MAX_DISTANCE = 0.1 # Angular distance; approx 10 km.

print("Loading urban areas...")

urbanAreas = {} # Maps area name to Shapely polygon.

shapefile = ogr.Open("tl_2015_us_cbsa.shp")
layer = shapefile.GetLayer(0)

for i in range(layer.GetFeatureCount()):
    print("Dilating feature {} of {}"
          .format(i, layer.GetFeatureCount()))
    feature = layer.GetFeature(i)
    name = feature.GetField("NAME")
    geometry = feature.GetGeometryRef()
    outline = shapely.wkt.loads(geometry.ExportToWkt())
    dilatedOutline = outline.buffer(MAX_DISTANCE)
    urbanAreas[name] = dilatedOutline

print("Checking parks...")

f = open("CA_Features_XXX.txt", "r")
for line in f.readlines():
    chunks = line.rstrip().split("|")
    if chunks[2] == "Park":
        parkName = chunks[1]
        latitude = float(chunks[9])
        longitude = float(chunks[10])

        pt = shapely.geometry.Point(longitude, latitude)

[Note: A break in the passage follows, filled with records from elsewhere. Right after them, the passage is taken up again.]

Simulation summary

formula & symmetry & system & method & result \\
\hline
tetragonal La$_{3}$Tl$_{4}$ & I4/mmm & - & a learned potential, on a structure that the potential relaxed and DFT didn't & mean atomic volume of the structure optimised with a machine-learned potential and not with DFT 29.09 Å^3/atom; MLIP formation energy (MLIP-relaxed structure, no DFT relaxation) -0.478 eV atom⁻¹; energy relative to competing phases from a machine-learning potential, on a geometry optimized with the potential but not with DFT 90 meV per atom \\
orthorhombic chlorine & Cmce & no spin & PBE & heat of formation -0.05 eV atom⁻¹ \\
orthorhombic NdO$_{3}$Sm & Cmc2$_{1}$ & compare: mixture & LDA against the same mixture & LDA energy relative to the mixture of competing phases 14 meV per atom \\
monoclinic BrClPt & P2$_{1}$ & - & HSE06+D3 & theoretical E$_{gap}$ 2.04 eV \\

Calculated properties

La2 Ni1 Sn3 [Pmm2] by HSEsol -> mean atomic volume 26.0 Å3/atom
Co1 Ga2 Nb1 [P4/mmm] by DFT (PBEsol) -> lowest Γ-point phonon frequency excluding acoustic modes (imaginary reported as negative) 119.7 cm^-1
Ca4 Ga6 O13 [I-43m], in the Ca4Al6O13 lattice by DFT (PBEsol) -> lowest Γ-point phonon frequency excluding acoustic modes (imaginary reported as negative) -64.32 cm^-1
C6 Hf1 Nb3 Ta2 [P4/mmm] by DFT (PBEsol) -> E_form -0.72 eV per atom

First-principles data

## Ta4Mo5 in I4/mmm, (1 1 0)-oriented surface, 13.6 Å slab
rev-vdW-DF2 results
WF: 4.9 eV

## Ga2Al3O8 in C2/m, (110) surface, 14.5 Å film
HSEsol results
WF: 7.2 eV

## InAlPSb in P21/m, (001) surface, 9.7 Å film
r2SCAN results
WF: 4.4 eV

## Zr3FeCu in C2/m, (110) surface, 9.1 Å film
MS-B86bl results
WF: 3.1 eV

## ordered YTe0.5Se0.5 in P4mm, (1 1 0)-oriented surface, 8.7 Å slab
WC results
WF: 2.7 eV

## FeRhAl2 in P4/mmm, (1 1 0)-oriented surface, 6.2 Å slab
PBEsol results
WF: 4.8 eV

## Ni4Zn, (110) film, about 12 Å thick ({210} on the underlying cubic axes), with Pt for the outermost Ni
HISS results
remark: doubtful
WF: 4.8 eV

## ordered HfSb0.5As0.25P0.25, slab cut parallel to the (11-20) plane, about 8 Å thick, with nitrogen in place of the outermost phosphorus
PBEsol results
WF: 3.9 eV

## Zr3CoBi in P21/m, (1 0 0)-oriented surface, 13.5 Å slab
r²SCAN+rVV10 results
WF: 3.8 eV

## Ti3Co2Cu in P-3m1, (10-10)-oriented surface, 7.2 Å slab
BEEF-vdW results
WF: 3.9 eV

## SrAu6Si in R-3m, (10-10) surface, 9.7 Å film
HSEsol results
WF: 4.3 eV

## YbPb3 in Pm-3m, (1 1 1)-oriented surface, 11.1 Å slab
PBEsol results
WF: 3.7 eV

## CaLaCo4P4 in P4/mmm, (1 0 1)-oriented surface, 14.2 Å slab
rMS-RPBEl results
WF: 4.3 eV

## MnIr4 in I4/m, (1 1 0)-oriented surface, 12.7 Å slab
HISS results
remark: not the ground state
WF: 5.1 eV

## WAl in P4/nmm, (1 0 0)-oriented surface, 13.0 Å slab
r²SCAN+SOC results
WF: 4.2 eV

## YInBi2 in P4/mmm, (1 1 0)-oriented surface, 5.9 Å slab
OFR2 results
WF: 3.9 eV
Computed values

formula  symmetry  case  theory  remark  magnetic moment [Bohr magnetons per atom]  experiment
KPuCO5  P63/mmc  -  HISS  -  0.38  -
CuCr2S4  Fd-3m  initial symmetry I41/amd  HSEsol  -  0.73  saturation moment per atom = 0.714 μB (spinel, approximate value)
Rh3Pt2Ni  P3m1  -  OFR2  not the ground state  0.39  -
Y2GdScS6  C2/m  -  HSE06  -  0.70  -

Computed values

beta-MnB(001), 4.1 Å thick film / DFT-PBEsol (remark: doubtful) / surface formation energy: 3.46 J m⁻²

HSE06-D3//r2SCAN+rVV10 predicts that amorphous SiO2 with 4.1 F per nm², with adsorbed RuO4 (undissociated, 0.69 molecules/nm²) (remark: not checked against measurements; one small patch, and a learned potential made the glass; the surface is metastable, as it has a lower form) has an adsorption energy (negative if bound) of -0.61 eV.

rev-vdW-DF2//r2SCAN+rVV10 predicts that PH3/monolayer WS2, freestanding (undissociated, 0.72 molecules/nm²) (remark: not checked against measurements) has an adsorption energy (negative if bound) of -0.18 eV.

RPBE-D3//r2SCAN+rVV10 gives WF6 adsorbed on fluorinated bixbyite Y2O3(111) with 3.1 bridging F per nm² (undissociated, 0.52 molecules/nm²) (remark: not checked against measurements) an adsorption energy (negative if bound) of -1.60 eV.

HSE06-D3//r2SCAN+rVV10 gives SiMe2Cl2 adsorbed on Si(100)-(2×1), with one OH and one H on each dimer, and every OH on the same side of the row (coverage 0.85 per nm², intact) (remark: not checked against measurements) an adsorption energy (negative if bound) of -0.50 eV.

rev-vdW-DF2//r2SCAN+rVV10 predicts that adsorption structure of H2S on bare, non-hydroxylated α-MoO3(010) (undissociated, 0.77 molecules/nm²) (remark: not checked against measurements) has an adsorption energy (negative if bound) of -0.19 eV.

RPBE//rev-vdW-DF2 gives Cu(hfac)2 adsorbed on Al-terminated θ-CuAl2(001) (hfac: hexafluoroacetylacetonate) (remark: the same calculation in rev-vdW-DF2 missed its lab check) an adsorption energy (negative if bound) of -3.28 eV and a formation energy (against Cu(s), H2O(g), CH4(g), HF(g) and H2(g)) of 20.37 eV.

HSE06-D3//r2SCAN+rVV10 predicts that SiH2(NMe2)2 adsorbed on bare monoclinic ZrO2(-111) (undissociated, 0.75 molecules/nm²) (remark: not checked against measurements) has an adsorption energy (negative if bound) of -2.48 eV.

optB88-vdW//rev-vdW-DF2 gives MoH2Cp2 adsorbed on Mo(110) precovered with 4.6 NH per nm² (1.75 nm² of surface per periodic cell) (remark: the same calculation in rev-vdW-DF2 missed its lab check on clean surfaces) an adsorption energy (negative if bound) of -3.69 eV.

DFT results

formula, space group, functional, imaginary dielectric function ε2 (interband only) at 3 eV, imaginary dielectric function ε2 (interband only) at 5 eV
TaTiN2, "P4/mmm, no. 123", DFT-r2SCAN, 2.3, 4.8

        for urbanName,urbanArea in urbanAreas.items():
            if urbanArea.contains(pt):
                print("{} is in or near {}"
                      .format(parkName, urbanName))
f.close()

Tip

Don't forget to change the name of the CA_Features_XXX.txt file to match the actual name of the file you downloaded. You should also add a path to the tl_2015_us_cbsa.shp and CA_Features_XXX.txt file references in your program if you placed these in a different directory.

It will take a few minutes to run this program, after which you will get a complete list of all the parks that are in or close to an urban area:

% python findNearbyParks.py 
Loading urban areas...
Checking parks...
Imperial National Wildlife Refuge is in or near El Centro, CA
Imperial National Wildlife Refuge is in or near Yuma, AZ
Cibola National Wildlife Refuge is in or near El Centro, CA
Twin Lakes State Beach is in or near Santa Cruz-Watsonville, CA
Admiral William Standley State Recreation Area is in or near Ukiah, CA
...

Note

Our program takes a while to run because it includes urban areas throughout the USA, not just in California. An obvious optimization would be to only include urban areas in California, which would speed up the program significantly.

Note that our program uses angular distances to decide whether a park is in or near a given urban area. As we mentioned in Chapter 2, GIS, an angular distance is the angle between two lines going out from the center of the earth to its surface:

Task – identifying parks in or near urban areas

Because we are dealing with data for California, where one degree of angular measurement roughly equals 100 kilometers on the earth's surface, an angular measurement of 0.1 roughly equals a real-world distance of 10 km.

Using angular measurements makes the distance calculation easy and quick to calculate, though it doesn't give an exact distance on the earth's surface. If your application requires exact distances, you could start by using an angular distance to filter out the features obviously too far away and then obtain an exact result for the remaining features by calculating the point on the polygon's boundary that is closest to the desired point and calculating the linear distance between the two points. You would then discard the points that exceed your desired exact linear distance. Implementing this would be an interesting challenge, though not one we will examine in this book.